Although this is undefined behavior per the standard, it has a clear meaning in "ancient C", and it clearly works that way on the machine/compiler you're working with.
First, it casts c to a (char *), which means that pointer arithmetic will work in units of sizeof(char) (i.e. one byte) instead of sizeof(int). Then it adds one byte. Then it converts the result back to (int *). The result is an int pointer that now refers to an address one byte higher than it used to. Since c was pointing at a[1] beforehand, afterwards *c = 500 will write to the last three bytes of a[1] and the first byte of a[2].

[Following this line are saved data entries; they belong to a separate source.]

Relaxed point defects in AgMg4V3O12 (I-42d)

Each is one defect in a periodic cell, named by the atoms that it adds and removes. Nearby atoms may have rearranged, and its site needn't be the most stable one. Unless it was free, the lattice is the bulk crystal's, which may come from another functional.

Ag in place of one V atom (Ag5Mg16O48V11, charge -3, atomic moments summing to 0.9 μB), loosely relaxed in r2SCAN:
80
Lattice="-6.8796 -6.8796 0 6.8796 -6.8796 0 3.4398 -3.4398 9.6842" pbc="T T T"
Ag -3.381 -3.564 0.13
Mg -0.028 -3.376 0.444
Mg 0.045 -10.32 0.514
O 0.357 -12.292 0.912
O -0.434 -8.312 0.853
O 0.365 -5.442 0.876
O -0.311 -1.309 0.862
O -3.735 -5.573 0.989
O -3.375 -8.27 1.141
O 3.364 -5.508 1.136
O 3.431 -8.103 1.166
O -1.606 -3.37 1.549
O -1.533 -10.632 1.948
O 1.484 -9.944 1.949
O 1.485 -3.175 1.893
Mg 1.894 -12.043 2.429
V -4.504 -8.636 2.4
V 2.379 -8.563 2.44
Mg 5.215 -8.546 2.379
Ag -1.925 -5.164 2.402
Mg 1.62 -5.157 2.419
V 4.467 -5.159 2.422
Mg -1.665 -8.656 2.457
O 1.475 -14.143 2.904
O 1.484 -7.142 2.927
O 5.343 -6.567 2.91
O -1.611 -6.95 3.265
O -3.458 -9.096 3.677
O 3.507 -8.926 3.704
O 3.345 -4.804 3.689
O 0.376 -11.797 3.941
O 3.158 -11.646 3.863
O -0.301 -9.014 3.967
O 6.431 -8.887 3.995
O 0.342 -4.865 3.951
Mg 0.058 -13.765 4.345
Mg -0.043 -6.942 4.376
Ag -3.381 -6.762 4.721
V 6.839 -10.324 4.85
V 0.031 -10.408 4.869
Ag 3.449 -6.89 4.851
Mg 3.424 -10.397 5.266
Mg -3.438 -10.305 5.324
O -1.459 -10.769 5.693
O 1.402 -3.063 5.721
O 5.455 -10.723 5.782
O 1.451 -10.001 5.77
O 1.325 -6.949 5.934
O 1.376 -13.804 6.021
O 5.578 -6.818 5.981
O -1.289 -6.79 6.093
O -3.151 -8.773 6.722
O 3.144 -4.949 6.737
O 3.761 -8.796 6.752
O 3.151 -11.85 6.913
Mg 1.716 -8.67 7.229

Relaxed structures from a DFT study of an adlayer of acac on Mo(321)

They can include metastable forms and reference structures, such as a clean host or a free molecule. Learned potentials proposed many of the starting structures, and made any amorphous part.

A slab (C25H35Mo99O10), relaxed in rev-vdW-DF2 with the first 45 atoms held:
169
Lattice="13.6343 0 0 -5.9991 12.2436 0 0 0 30" pbc="T T F"
Mo 0 0 6
Mo 2.363 1.36 6
Mo 4.727 2.721 6
Mo 7.09 4.081 6
Mo 9.453 5.442 6
Mo -1.818 6.802 6
Mo 0.545 8.162 6
Mo 2.909 9.523 6
Mo 5.272 10.883 6
Mo 9.271 0.291 6.841
Mo 11.635 1.652 6.841
Mo 0.364 3.012 6.841
Mo 2.727 4.373 6.841
Mo 5.09 5.733 6.841
Mo 7.453 7.093 6.841
Mo -3.818 8.454 6.841
Mo -1.454 9.814 6.841
Mo 0.909 11.175 6.841
Mo 4.908 0.583 7.683
Mo 7.272 1.943 7.683
Mo 9.635 3.304 7.683
Mo -1.636 4.664 7.683
Mo 0.727 6.025 7.683
Mo 3.09 7.385 7.683
Mo 5.454 8.745 7.683
Mo 7.817 10.106 7.683
Mo -3.454 11.466 7.683
Mo 0.545 0.875 8.525
Mo 2.909 2.235 8.525
Mo 5.272 3.595 8.525
Mo 7.635 4.956 8.525
Mo 9.998 6.316 8.525
Mo -1.272 7.677 8.525
Mo 1.091 9.037 8.525
Mo 3.454 10.397 8.525
Mo 5.817 11.758 8.525
Mo 9.817 1.166 9.366
Mo 12.18 2.526 9.366
Mo 0.909 3.887 9.366
Mo 3.272 5.247 9.366
Mo 5.636 6.608 9.366
Mo 7.999 7.968 9.366
Mo -3.272 9.328 9.366
Mo -0.909 10.689 9.366
Mo 1.454 12.049 9.366
Mo 3.09 0.123 10.208
Mo 5.468 1.471 10.208
Mo 7.828 2.833 10.205
Mo 10.176 4.2 10.22
Mo -1.101 5.554 10.228
Mo 1.279 6.915 10.224
Mo 3.635 8.278 10.231
Mo 5.988 9.627 10.221
Mo -5.275 11.001 10.21
Mo 12.365 0.396 11.012
Mo 5.852 4.497 11.03
Mo -0.718 8.565 11.035
Mo 1.094 1.784 11.053
Mo 3.475 3.148 11.053
Mo 8.208 5.884 11.085
Mo -3.078 7.216 11.062
Mo 1.65 9.937 11.084
Mo 3.991 11.292 11.061

O 8.842 4.83 13.855
O 1.33 11.197 13.852
H 12.172 2.514 14.041
H 8.684 5.77 13.996
H 4.866 8.892 14.033
H 1.149 12.134 13.982
O 3.281 1.886 14.18
O 8.483 8.244 14.173
O -0.44 5.262 14.305
O 5.037 11.524 14.272
H 7.538 8.191 14.37
H 8.08 12.032 14.669
H -0.718 8.305 14.856
H 10.562 7.659 15.31
H 8.129 1.589 15.423
H 7.863 10.422 15.363
C 7.655 11.483 15.513
C -1.246 7.707 15.605
H 1.843 6.853 15.694
Si 5.839 11.837 15.707
Si 3.285 2.087 15.83
H 1.137 3.285 15.77
H 4.099 4.421 15.796
Si -0.475 6.025 15.796
H 5.451 3.296 15.851
H 4.696 0.055 15.985
C 7.656 0.935 16.16
H 6.602 1.208 16.224
H 0.898 1.601 16.213
C 4.446 3.483 16.238
C 1.546 2.466 16.365
C 1.276 6.236 16.397
H 8.195 11.794 16.412
C 3.843 0.456 16.537
H 10.38 4.773 16.469
H 1.803 5.289 16.515
H -1.191 8.255 16.55
H 0.992 12.403 16.486
H 5.208 9.647 16.663
C 11.375 4.92 16.897
H 11.841 3.939 17.009
C 5.064 10.692 16.952
H 3.991 10.869 17.043
H 8.113 1.149 17.13
H 4.523 3.634 17.318
H 1.501 2.755 17.418
H 1.286 6.744 17.365
H 4.136 0.554 17.585
H 11.256 5.35 17.895
H 5.513 10.822 17.939

A slab (C9H40O64Si35), relaxed in r2SCAN+rVV10 with the first 40 atoms held:
148
Lattice="12.8567 0 0 -2.0524 12.6918 0 0 0 27.5" pbc="T T F"
H 7.08 2.814 6
H 3.353 5.987 6
H -0.375 9.16 6
H 8.755 12.333 6
H 1.73 0.184 6.474
H 10.859 3.357 6.474
H 7.132 6.53 6.474
H 3.405 9.703 6.474
O 5.86 1.102 7.332
O 2.133 4.275 7.332
O 11.262 7.448 7.332
O 7.535 10.621 7.332
Si 6.589 2.542 7.355
Si 2.862 5.715 7.355
Si -0.866 8.888 7.355
Si 8.264 12.061 7.355
Si 2.254 0.295 7.843
O 9.267 0.518 7.773
Si 11.383 3.467 7.843
O 5.539 3.691 7.773
Si 7.656 6.64 7.843
O 1.812 6.864 7.773
Si 3.929 9.813 7.843
O 10.941 10.037 7.773
O 0 2.816 7.898
O 9.129 5.989 7.898
O 5.402 9.162 7.898
O 1.675 12.335 7.898
Si 5.232 0.017 8.345
O 2.383 1.84 8.29
Si 1.505 3.19 8.345
O 11.512 5.013 8.29
Si 10.634 6.363 8.345
O 7.785 8.186 8.29
Si 6.907 9.536 8.345
O 4.058 11.358 8.29
O 7.806 2.577 8.414
O 4.078 5.75 8.414
O 0.351 8.923 8.414
O 9.481 12.096 8.414
Si 9.104 1.723 8.842
Si 5.376 4.893 8.85
Si 1.651 8.068 8.849
O 10.41 2.672 8.865
O 6.682 5.845 8.865
O 2.955 9.021 8.864
Si 10.775 11.236 8.858
O -0.773 12.186 8.866
O 5.299 0.613 9.843
O 1.522 3.795 9.846
O 10.699 6.979 9.831
O 6.922 10.18 9.823
O 8.87 1.164 10.332
O 5.159 4.333 10.348
O 1.465 7.503 10.348
O 10.539 10.676 10.357
O 5.566 8.441 11.244
Si 4.664 0.335 11.297
O 0.187 2.067 11.309
Si 0.943 3.499 11.324
O 9.295 5.271 11.258
Si 10.076 6.688 11.285
Si 6.314 9.879 11.281
O 1.799 11.627 11.261
O 3.651 1.545 11.627
O 9.032 7.872 11.62
O -0.099 4.662 11.738
O 5.268 11.031 11.7
Si 9.436 1.316 11.835
O 10.899 0.648 11.924
Si 5.722 4.471 11.858
Si 1.99 7.672 11.869
Si 11.084 10.788 11.88
O 7.196 3.828 11.956
O 3.469 7.045 12.038
O -0.292 10.156 11.956
O 9.572 2.856 12.317
O 5.847 6.023 12.316
O 2.093 9.22 12.329
O 5.807 0.311 12.443
Si 12.407 1.021 12.376
O 2.136 3.518 12.414
Si 8.714 4.225 12.354
O 11.241 6.687 12.403
Si 5.009 7.399 12.356
O 7.511 9.893 12.364
Si 1.217 10.579 12.356
O -1.67 12.328 12.372
O 8.417 0.529 12.803
Si 3.458 2.66 12.782
O 4.723 3.67 12.842
Si -0.287 5.854 12.819
O 0.977 6.865 12.824
Si 8.799 8.999 12.757
Si 5.11 12.2 12.814
O 10.101 9.948 12.859
O 5.264 8.03 13.845
O 12.476 1.62 13.881
O 8.838 4.835 13.852
O 1.324 11.194 13.851
H 12.205 2.532 14.033
H 8.671 5.773 13.994
H 4.856 8.882 14.04
H 1.148 12.132 13.981
O 3.284 1.885 14.177
O 8.476 8.242 14.168
O -0.446 5.227 14.291
O 5.039 11.55 14.286
H 7.53 8.193 14.363
H 8.094 12.055 14.647
H -0.817 8.256 14.979
H 10.472 7.513 15.3
H 7.877 10.441 15.334
H 8.071 1.619 15.366
C 7.675 11.502 15.491
H 1.778 6.804 15.714
C 11.499 7.591 15.66
Si 5.864 11.865 15.709
Si 3.32 2.082 15.827
H 1.157 3.248 15.812
H 5.466 3.323 15.816
H 4.096 4.429 15.787
Si -0.523 5.936 15.804
H 4.774 0.081 15.948
C 7.701 0.967 16.162
H 0.945 1.555 16.232
C 4.466 3.495 16.22
H 6.66 1.226 16.356
C 1.583 2.427 16.391
H 10.359 4.616 16.428
C 1.215 6.193 16.425
H 8.226 11.807 16.386
C 3.922 0.46 16.516
H 1.088 12.39 16.472
H 1.759 5.26 16.572
H 11.469 8.082 16.636
H 5.25 9.683 16.699
H 11.837 3.786 16.928
C 11.352 4.763 16.859
C 5.101 10.731 16.971
H 8.272 1.2 17.065
H 4.027 10.903 17.064
H 4.558 3.643 17.299
H 1.544 2.699 17.449
H 1.205 6.726 17.38
H 4.229 0.557 17.56
H 11.229 5.147 17.874
H 5.553 10.879 17.955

On many machines (but not x86) this is an outright illegal thing to do. An unaligned access like that would simply crash your program. The C standard goes further and says that that code is allowed to do anything: when the compiler sees it, it can generate code that crashes, does nothing, writes to a completely unrelated bit of memory, or causes a small gnome to pop out of the side of your monitor and hit you with a mallet. However, sometimes the easiest thing to do in the case of UB is also the straightforward obvious thing, and this is one of those cases.
Your course material is trying to show you something about how numbers are stored in memory, and how the same bytes can be interpreted in different ways depending on what you tell the CPU. You should take it in that spirit, and not as a guide to writing decent C.
At the first output, c is point to a random address.
After c = a;, c point to a so when you change value of c[0], c[1], *(c + 2), 3[c] the value of a change accordingly.
At the following line:
c = c + 1;
c is now point to a[1] and the address would be 0x7ffd3cd02c94.
Now go to the line that you are asking for: c = (int *) ((char *) c + 1); it will do as following:
Convert c to a pointer type char which still point to same address 0x7ffd3cd02c94.
Do increase the pointer 1, so now the address would be 0x7ffd3cd02c95
Assign the new address again to c (int *).
Before that command, c will point to address: 0x7ffd3cd02c94-0x7ffd3cd02c97. But after that the address would be: 0x7ffd3cd02c95-0x7ffd3cd02c98. That is the reason the value at [5] is
[![enter image description here][1]][1]
Now it is clear why the value changed as you observed.
NOTE: This is correct for little endian system. For big endian the result would be a little bit different. AND for some embedded platform which not allow UNALIGNED access, you should got exception at that line.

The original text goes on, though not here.